The blackened fish tacos are so easy and flavorful. With the creamy slaw, it is a perfect balance to the spicy blackening seasoning. The slight sweetness of the slaw goes perfectly with the smoky heat of the blackened fish. And with the spicy southwestern sauce, will have your mouth in flavor town!
What Fish Is Best For Tacos
- Mahi Mahi
I like to use tilapia, but all of the fish listed are great options!

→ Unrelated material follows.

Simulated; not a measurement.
{"material": "I4/m Nb₄N₅(001) on Fm-3m K₂PtCl₆(100)", "family": "metals on semiconductors and insulators", "design": {"substrate": "K2PtCl6", "film": "Nb4N5", "fit": 1}, "method": "One abrupt interface between two stoichiometric slabs in vacuum, at 0 K, with the film strained to the substrate. Indices are on the axes of each space group's standard setting. Each crystal was relaxed beforehand in r²SCAN+rVV10 in VASP. The learned potential PET-MAD ranked its faces and endings, and with D3 chose the arrangement, and but for magnetic metals and some other magnets set the film's thinning and inner displacements and each slab's far face, which DFT holds as they are. r²SCAN+rVV10 in our DFT code (PAW, 480 eV, dipole correction) relaxed up to 6 Å on each side of the interface, and the same atoms of each slab alone, for up to three pairs of endings. The values are those of the pair with the highest work of separation less the cost of its two cuts, which is the potential's less what the bare slabs gain in DFT. Band edges are those of the unstrained bulk crystals in HSE06, plus any spin–orbit shift from r²SCAN in VASP, lined up by the atoms' potentials in each slab's middle, and followed to the interface along any field there.", "check_against_measurements": {"summary": "The barriers were compared with published measurements on 249 pairs, whatever face was measured and with a pair's two barriers related by its measured gap, and were 0.45 eV off for electrons and 0.53 for holes (root mean square), with the largest misses on wide gaps. Their differences between two substrates under one metal beat predicting none, though for electrons only narrowly without the gaps of over 5 eV, but those between two metals on one substrate didn't: they were 0.44 eV off against 0.38, though 70% of those measured at 0.2 eV or more had the right sign. The works were compared with those of 62 pairs, mostly from liquid drops on ceramics or glass and then raised by 28% (the median by which the solid metals' calculated surface energies exceed their liquids' measured surface tensions), and were 0.76 J/m² too high on average, most of all on nitrides, SiC and diamond, and their differences were worse than predicting none (1.04 against 0.54 J/m²). The dipole is unchecked. Where two metals' barriers were calculated to differ by 0.65 eV or more, the measured difference was typically a third of that, so a ranking of metals is the calculation's, and may not hold in real contacts. The 25 electron barriers that were calculated at 0.6 eV or less, with 1.5 eV or more for holes, were 0.5 eV too low on average. About a fifth of the library was added after this comparison: most of its magnets, ordered alloys and semimetals, every crystal of over 24 atoms, and those with Pr, Nd or a noble gas. Eleven electron barriers with those metals, seven of them Cr's, were then 0.77 eV off, or 0.43 without Cr on BN, which was 2.2 eV too low. Three more were stopped unfinished.", "properties": {"electron barrier": {"bar": "missed, with an error in a change of substrate of 0.63 eV, against a bar of 0.40 and 1.31 for predicting no change", "least_change_taken_as_resolved": "0.65 eV"}, "hole barrier": {"bar": "missed, with an error in a change of substrate of 0.80 eV, against a bar of 0.40 and 1.71 for predicting no change", "least_change_taken_as_resolved": "0.8 eV"}}, "failed": {"a barrier's change between two metals on one substrate": "an error of 0.44 eV, against a bar of 0.40 and 0.38 for predicting no change", "work of separation": "an error in a change of 1.04 J/m², against a bar of 0.45 and 0.54 for predicting no change"}}, "known_limit": "Against measurements of liquid metals on crystals with a gap, this method's works of separation did worse than predicting no change. They are those of ideal, clean faces, and can be many times the measured ones, above all on diamond, SiC and nitrides. Our DFT code often warns that a k-mesh, which is shifted off Γ, lacks the crystal's symmetry. For 107 bulk crystals with that warning, the HSE06 gaps were within 0.1 eV of VASP's. Its effect on the slabs is untested.", "warnings": ["Nothing tests how far the two crystals would react in time, or whether this interface could be grown. Other faces, endings or oxygen contents can give very different values."], "caution": "Some of these results are doubtful; see the notes after them.", "substrate": {"formula": "K2PtCl6", "space_group": "Fm-3m", "lattice_lengths_A": [9.662, 9.662, 9.662], "face": "(100)", "cells_in_the_ending": 1, "outer_planes_before_relaxing": "KCl, PtCl₄ at 2.4 Å (the cut goes through a plane of K₂Cl₂, and leaves it partly filled, with KCl)", "on_the_relaxed_bare_face": "each element's outermost atom lies at a depth of 0.0 Å for Cl, 0.5 Å for K and 2.3 Å for Pt", "hse06_gap_eV": 2.92, "r2scan_rvv10_gap_without_spin_orbit_coupling_eV": 1.95, "spin_orbit_coupling_included": true, "bare_ionisation_energy_eV": 6.54, "bare_electron_affinity_eV": 3.61}, "film": {"formula": "Nb4N5", "space_group": "I4/m", "lattice_lengths_A": [6.866, 6.866, 4.275], "face": "(001)", "cells_in_the_ending": 1, "outer_planes_before_relaxing": "Nb₄N₅, Nb₄N₅ at 2.1 Å", "on_the_relaxed_bare_face": "each element's outermost atom lies at a depth of 0.0 Å for N and 0.4 Å for Nb", "note": "The lattice lengths are the unstrained crystal's, and the bare levels the strained film's.", "bare_work_function_eV": 3.06}, "fit": "1 cell of Nb₄N₅(001) on 1 of K₂PtCl₆(100), with [010] along [011], in 46.7 Å² and 90 atoms; the film is strained by −0.5% and −0.5% in the plane and +0.5% along its normal", "values": {"electron_barrier_eV": 0.49, "hole_barrier_eV": 2.44, "work_of_separation_J_per_m2": 1.08, "shortest_distance_across_A": 2.41, "interface_dipole_eV": -1.04}, "standard_errors": {"electron_barrier_eV": 0.2, "hole_barrier_eV": 0.2, "interface_dipole_eV": 0.2}, "definitions": {"electron_barrier_eV": "The substrate's conduction edge less the Fermi level.", "hole_barrier_eV": "The Fermi level less the substrate's valence edge.", "work_of_separation_J_per_m2": "The energy to part the interface into two relaxed slabs, with the film still strained.", "shortest_distance_across_A": "The shortest distance between an atom of the substrate and one of the film.", "interface_dipole_eV": "How far joining raises the film's levels against the substrate's, from where a common vacuum level puts them.", "standard_errors": "Rough allowances for tied endings, a field in a slab, charge in r²SCAN's bands or a semimetal's gap on the k-mesh. They aren't statistical, and leave out the method's own error."}, "search": ["the learned potential PET-MAD, with D3's dispersion, relaxed 32 placings, and has a work of separation of 1.09 J/m² for this one", "K₂PtCl₆ ends, before relaxing and in one cell of its face, in KCl, PtCl₄ at 2.4 Å (the cut goes through a plane of K₂Cl₂, and leaves it partly filled, with KCl)", "Nb₄N₅ ends, before relaxing and in one cell of its face, in Nb₄N₅, Nb₄N₅ at 2.1 Å"], "other_endings": [], "bonding": "shortest distance across 2.41 Å (Nb–Cl, the film's atom first); contacts within 1.17 times their covalent radii and 0.7 Å of both atoms' shortest: Nb–Cl 6.4 per nm² at 2.41–2.57 Å", "structure": {"cell_A": [[6.832, 0.0, 0.0], [0.0, 6.832, 0.0], [0.0, 0.0, 46.08]], "symbols": "K Cl Pt Cl Cl Cl Cl Cl K K Cl Pt Cl Cl Cl Cl Cl K K Cl Pt Cl Cl Cl Cl Cl K K Cl Pt Cl Cl Cl Cl Cl K Nb Nb Nb Nb N N N N N Nb Nb Nb Nb N N N N N Nb Nb Nb Nb N N N N N Nb Nb Nb Nb N N N N N Nb Nb Nb Nb N N N N N Nb Nb Nb Nb N N N N N", "substrate_atoms": 36, "positions_from_the_learned_potential_A": [[3.36, 6.83, 7.3], [3.39, 3.41, 6.84], [3.42, 3.41, 9.19], [1.75, 5.04, 9.24], [5.08, 1.77, 9.2], [1.77, 1.76, 9.25], [5.06, 5.06, 9.2], [3.44, 3.41, 11.51], [0.0, 3.41, 11.62], [3.42, 6.83, 11.7], [6.83, 6.83, 11.74], [0.0, 0.0, 14.08], [5.19, 1.65, 14.08], [1.65, 5.19, 14.08], [5.19, 5.19, 14.08], [1.65, 1.65, 14.08], [0.0, 0.0, 16.4], [3.42, 6.83, 16.49], [-0.0, 3.42, 16.49], [3.42, 3.42, 16.58], [3.42, 3.42, 18.91], [1.77, 5.06, 18.91], [5.06, 1.77, 18.91], [1.77, 1.77, 18.91], [5.06, 5.06, 18.91], [3.46, 3.49, 21.31], [6.76, 3.27, 21.0], [3.35, 6.78, 20.99], [5.25, 1.07, 23.26], [0.27, 0.35, 24.5], [0.1, 2.41, 25.79], [0.7, 5.31, 23.14], [5.62, 5.71, 25.81], [1.66, 1.6, 23.09], [2.14, 6.54, 25.83], [3.33, 3.7, 24.61], [3.92, 5.99, 38.9], [2.37, 1.9, 38.91], [1.1, 4.72, 38.9], [5.19, 3.17, 38.9], [3.14, 3.95, 39.24], [4.42, 1.21, 39.09], [1.86, 6.68, 39.09], [5.88, 5.22, 39.09], [0.41, 2.67, 39.09], [0.4, 2.47, 36.91], [5.88, 5.42, 36.91], [4.62, 1.21, 36.91], [1.67, 6.68, 36.91], [6.56, 0.53, 36.88], [1.11, 4.59, 36.93], [5.17, 3.3, 36.94], [2.5, 1.91, 36.94], [3.79, 5.98, 36.93], [3.86, 5.89, 34.78], [2.42, 1.99, 34.78], [1.2, 4.66, 34.77], [5.09, 3.23, 34.78], [3.14, 3.94, 34.76], [4.46, 1.17, 34.76], [1.82, 6.72, 34.76], [5.91, 5.26, 34.76], [0.37, 2.63, 34.76], [0.44, 2.48, 32.62], [5.84, 5.41, 32.62], [4.61, 1.25, 32.63], [1.67, 6.64, 32.61], [6.56, 0.53, 32.64], [1.04, 4.58, 32.66], [5.23, 3.31, 32.67], [2.49, 1.85, 32.66], [3.78, 6.05, 32.67], [3.82, 5.86, 30.51], [2.44, 2.0, 30.49], [1.18, 4.64, 30.49], [5.11, 3.27, 30.5], [3.14, 3.93, 30.51], [4.51, 1.18, 30.5], [1.78, 6.71, 30.48], [5.91, 5.32, 30.48], [0.37, 2.59, 30.48], [0.49, 2.51, 28.42], [5.78, 5.35, 28.43], [4.56, 1.3, 28.54], [1.77, 6.57, 28.44], [6.56, 0.53, 28.33], [0.99, 4.61, 28.36], [5.27, 3.26, 28.36], [2.5, 1.8, 28.36], [3.82, 6.09, 28.4]], "relaxed_positions_A": [[3.36, 6.83, 7.3], [3.39, 3.41, 6.84], [3.42, 3.41, 9.19], [1.75, 5.04, 9.24], [5.08, 1.77, 9.2], [1.77, 1.76, 9.25], [5.06, 5.06, 9.2], [3.44, 3.41, 11.51], [0.0, 3.41, 11.62], [3.42, 6.83, 11.7], [6.83, 6.83, 11.74], [0.0, 0.0, 14.08], [5.19, 1.65, 14.08], [1.65, 5.19, 14.08], [5.19, 5.19, 14.08], [1.65, 1.65, 14.08], [0.0, 0.0, 16.4], [3.42, 6.83, 16.49], [0.0, 3.42, 16.49], [3.42, 3.42, 16.58], [3.42, 3.42, 18.91], [1.77, 5.06, 18.91], [5.06, 1.77, 18.91], [1.77, 1.77, 18.91], [5.06, 5.06, 18.91], [3.45, 3.45, 21.23], [6.78, 3.12, 21.27], [3.17, 6.74, 21.27], [5.35, 0.96, 23.2], [0.23, 0.28, 24.58], [-0.29, 2.13, 25.95], [0.78, 5.36, 23.19], [5.29, 5.15, 25.99], [1.94, 1.86, 23.35], [1.92, 6.4, 26.0], [2.7, 3.36, 25.83], [3.54, 5.65, 39.02], [1.99, 1.56, 39.02], [0.72, 4.38, 39.02], [4.81, 2.84, 39.02], [2.77, 3.61, 39.36], [4.04, 0.87, 39.21], [1.49, 6.35, 39.21], [5.51, 4.89, 39.21], [0.03, 2.33, 39.21], [0.02, 2.13, 37.03], [5.51, 5.08, 37.03], [4.24, 0.87, 37.02], [1.29, 6.35, 37.03], [6.18, 0.19, 36.99], [0.73, 4.25, 37.05], [4.8, 2.97, 37.05], [2.12, 1.58, 37.05], [3.41, 5.65, 37.05], [3.48, 5.56, 34.89], [2.05, 1.66, 34.9], [0.82, 4.33, 34.89], [4.71, 2.89, 34.89], [2.77, 3.61, 34.88], [4.08, 0.83, 34.88], [1.45, 6.39, 34.87], [5.54, 4.92, 34.88], [-0.01, 2.3, 34.88], [0.07, 2.14, 32.67], [5.45, 5.08, 32.68], [4.22, 0.92, 32.67], [1.31, 6.3, 32.66], [6.18, 0.19, 32.71], [0.66, 4.25, 32.77], [4.87, 2.98, 32.78], [2.12, 1.52, 32.77], [3.4, 5.7, 32.78], [3.47, 5.49, 30.62], [2.06, 1.69, 30.59], [0.77, 4.32, 30.57], [4.7, 2.92, 30.58], [2.74, 3.6, 30.62], [4.11, 0.83, 30.57], [1.43, 6.38, 30.56], [5.54, 4.96, 30.54], [-0.02, 2.24, 30.56], [0.09, 2.14, 28.49], [5.43, 5.07, 28.4], [4.15, 0.91, 28.6], [1.39, 6.26, 28.51], [6.19, 0.18, 28.38], [0.64, 4.25, 28.45], [4.88, 2.92, 28.5], [2.14, 1.53, 28.45], [3.41, 5.68, 28.5]], "largest_force_eV_per_A": 0.021}, "notes_on_the_results": {"warnings": ["K₂PtCl₆'s bare levels, and so the dipole, are those of its partly filled plane, and may be far from a real surface's. So may the line-up, where the crystals hardly bond.", "The Fermi level has reached r²SCAN's own conduction band, whose carriers hold it back, so the barriers are less sure. The edges are read just behind the relaxed atoms.", "The joined cell has rearranged, moving an atom of K in K₂PtCl₆ by 2.7 Å, and another search could end elsewhere."]}, "run_times": ["structure search with the learned potential PET-MAD and D3 (90 atoms): 287 s on 16 vCPUs (AMD EPYC).", "r²SCAN+rVV10 potentials and edges of a bulk crystal in our DFT code (9 atoms): 11 s on 16 vCPUs (AMD EPYC).", "HSE06 band edges of a bulk crystal in our DFT code (9 atoms): 14 s on 16 vCPUs (AMD EPYC).", "r²SCAN+rVV10 relaxation of a slab in our DFT code, 4 runs (36 to 90 atoms): 95 to 746 s each on 16 vCPUs (Intel Xeon).", "r²SCAN+rVV10 single point of a slab in our DFT code, 3 runs (36 to 90 atoms): 103 to 549 s each on 16 vCPUs (Intel Xeon)."]}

Always Toast Your Tortillas
- It really magnifies their flavor and helps strengthen the tacos so that you can fill them without them ripping apart.
Blackened Fish Tacos
- 1 bag coleslaw mix, shredded cabbage and carrots
- 1/3 cup mayonnaise
- 2 tablespoons white sugar
- 1 tablespoon lemon juice
- 1 tablespoon white vinegar
- 1/2 teaspoon black pepper
- 1/4 teaspoon salt
- Southwestern Sauce
- 1/2 cup sour cream
- 1 teaspoon garlic powder
- 1 teaspoon chili powder
- 1/2 teaspoon cumin
- 1/8 teaspoon cayenne pepper, more if you it hotter
- 1/4 teaspoon salt
- 2 tablespoons cilantro
- 1 lime, juiced
- 4 whole tilapia fillets about 1 1/2- 2 pounds
- 3 tablespoons cajun seasoning
- 1 tablespoon butter
- 8 corn tortillas
- In a medium bowl mix together the mayonnaise, sugar, lemon juice, white vinegar, salt, and pepper. Mix in the coleslaw mix. set aside
- Prepare the southern sauce by mixing the sour cream, garlic powder, chili powder, cumin, cayenne pepper, salt, cilantro, and juice of 1 lime in a small bowl. Set aside.
- Sprinkle the tilapia both sides and the edges generously with the cajun seasoning
- In a large cast iron skillet, heat 1 tablespoon butter over medium-high heat. Once the butter melts add fillets and cook about 3 minutes per side, or until blackened
- Heat a skillet over medium heat. Once the skillet is hot, toast the tortillas on each side until browned on the edges. Place the toasted tortillas on a plate and cover to keep warm.
- To serve the tacos, place about a piece of the blackened tilapia, 1/4 cup coleslaw in each tortilla, southwestern sauce, chopped cilantro and a squeeze of lime over top.